I strongly suggest that you learn more by reading up on TDES on Wikipedia. The money quote is:
"TDES is slowly disappearing from use,
largely replaced by the Advanced
Encryption Standard (AES)."
RC4 is, honestly, just not an acceptable option for any application where security is important.
Agreed -- DES is largely outdated, so unless there is a good reason to use it, go with AES. If that's not an option, TDES would be the better choice, unless you're dealing with streaming data (ie, data which cannot be broken into blocks), then RC4 is the way to go (out of the given options).
Of course, I feel like I should mention... Cryptography is really, really hard to get right, and even the strongest algorithm can be broken easily if you get something even a little wrong (see, eg, older Kerberos or WEP).

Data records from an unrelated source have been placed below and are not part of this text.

Calculations on Ge2 Ni1 Pt5 Si1 in Pm with MACE-MPA-0 (machine-learned potential) yield a shear modulus (VRH average) of 33.45 GPa, an aggregate Young's modulus Y (VRH) of 94.39 GPa, a polycrystalline Poisson's ratio ν (Hill average) of 0.411, a polycrystalline longitudinal sound velocity of 3.847 km/s, a polycrystalline transverse sound velocity of 1.497 km/s and an elastic Debye temperature θ<sub>D</sub> of 205.2 K.
With DFT-PBEsol, we obtain for Li1 Mo1 Na1 O6 Zr1 in R3 (on the lattice of NaLiTiMoO6) an average nearest-neighbor distance of 1.952 angstrom and an average distance from the Zr site to its 3 nearest neighbors of 1.976 angstrom.
With SevenNet-0 (machine-learned potential), we obtain for VWSi4 in C2/m a volume of 13.3 Å^3/atom.
With SevenNet-0+D3(BJ) (machine-learned potential), we obtain for Ge3 Ru4 Si1 in R3 (-1.5% biaxial strain in the (0001) plane) a strain energy per atom of 4.475 meV per atom and a mean in-plane stress σ<sub>∥</sub> (positive = tensile) of -3.611 GPa.
Calculations on Al3 Cu2 Ir1 in Fmm2 (on the lattice of CoCu2Al3) with DFT-PBE yield a D(E) averaged from about 0.2 eV below to about 0.2 eV above E<sub>F</sub> of 0.347 states/eV per atom.
Calculations on zinc-blende InP in F-43m with DFT-PBEsol yield a volume of 25.4 Å^3/atom. As measured, it has a volume of 25.03 Å³/atom (diffraction).
Calculations on Ag1 S2 Y1 in R-3m with HSE06@PBE yield a theoretical E<sub>g</sub>^dir of 3.356 eV.
Calculations on Ce1 Co1 O3 in R-3c with PET-OMat-S (machine-learned potential) yield an elastic stiffness coefficient c<sub>11</sub> of 93.89 GPa, an elastic stiffness coefficient c<sub>12</sub> of 152.1 GPa, an elastic stiffness coefficient c<sub>13</sub> of 21.05 GPa, an elastic stiffness coefficient c<sub>33</sub> of 107.2 GPa and an elastic stiffness coefficient c<sub>44</sub> of 27.58 GPa.
Calculations on As1 Hg1 Na1 S3 in Cc with PBE0@PBE yield a theoretical E<sub>g</sub>^dir of 3.406 eV.
With DFT-PBEsol, we obtain for La1 O6 Pb2 Ta1 in R-3 (remark: doubtful: it includes the strain energy of another functional's geometry) a formation energy per atom of -2.35 eV/atom.
Calculations on O7 Sc1 Ti2 Y1 in C2 (+1% uniaxial strain along [100]) with SevenNet-l3i5 (machine-learned potential) yield a volume of 14.2 Å^3/atom.
Calculations on rutile manganese(II) fluoride in P4<sub>2</sub>/mnm (+2.4% biaxial strain in the (001) plane) with PW91 (remark: not the ground state) yield a lowest zone-centre optic mode frequency (negative when imaginary) of -57.05 cm-1.
Calculations on Au1 Co1 Sn8 in C222 with DFT-PBE yield a D(E) averaged from about 0.2 eV below to about 0.2 eV above E<sub>F</sub> of 0.383 states/eV per atom.
Calculations on AgPb2 in P6/mmm with DFT-PBE yield a D(E) averaged from about 0.2 eV below to about 0.2 eV above E<sub>F</sub> of 0.516 states/eV per atom and an average v<sub>F</sub> of 8.401 10⁵ m/s.
Calculations on lithium niobate in C2/m with WC (remark: doubtful: it includes the strain energy of another functional's geometry) yield an E − E(R-3) of 29.95 meV per atom.
With DFT-PBE, we obtain for stannite Cu<sub>2</sub>HgSnSe<sub>4</sub> in I-42m a volume of 25.6 Å^3/atom. Measurements on Cu2HgSnSe4 (I-42m) find a volume of 24.25 Å³/atom (diffraction).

This might not be the most informative answer, but during my 4 year employment term with a very large telco, Triple DES was the encryption standard for all sensitive applications, others were simply not allowed. It was Triple DES or the application does not go live. Hope that helps.
Both are secure, well... enough. RC4 is faster so if that's important to you...
After reading other peoples answers (which are all correct), it's clear that it really depends on your context. There are so many other questions that could influence your decision. If it just needs to be fool proof, if it's not really something sensitive and you have a lot of data and speed is the factor, go for RC4.
Otherwise, if you need something a bit more secure and easier to implement or as you say "tougher to screw up" :) then go for 3DES, which is, as far as I remember, secure enough (!) till 2020-2030, or something like that.
Are those your only two options? If you can use AES (also known as Rijndael) then use it instead. DES is slow, and now considered obsolete (AES is the replacement for it).
RC4 sucks, don't use it. It's a stream cipher but you can use a block cipher instead, just pad the final block of data (Google PKCS#5 padding scheme).
Lately I've only seen DES being used in embedded devices (firmware), because the implementation is simple and it uses very little memory. Even in JavaME you can use AES.
One factor in deciding between 3DES and RC4 is language support. Java doesn't natively support RC4 and you would need to grab an open source library such as BouncyCastle to implement. MS doesn't have this same challenge.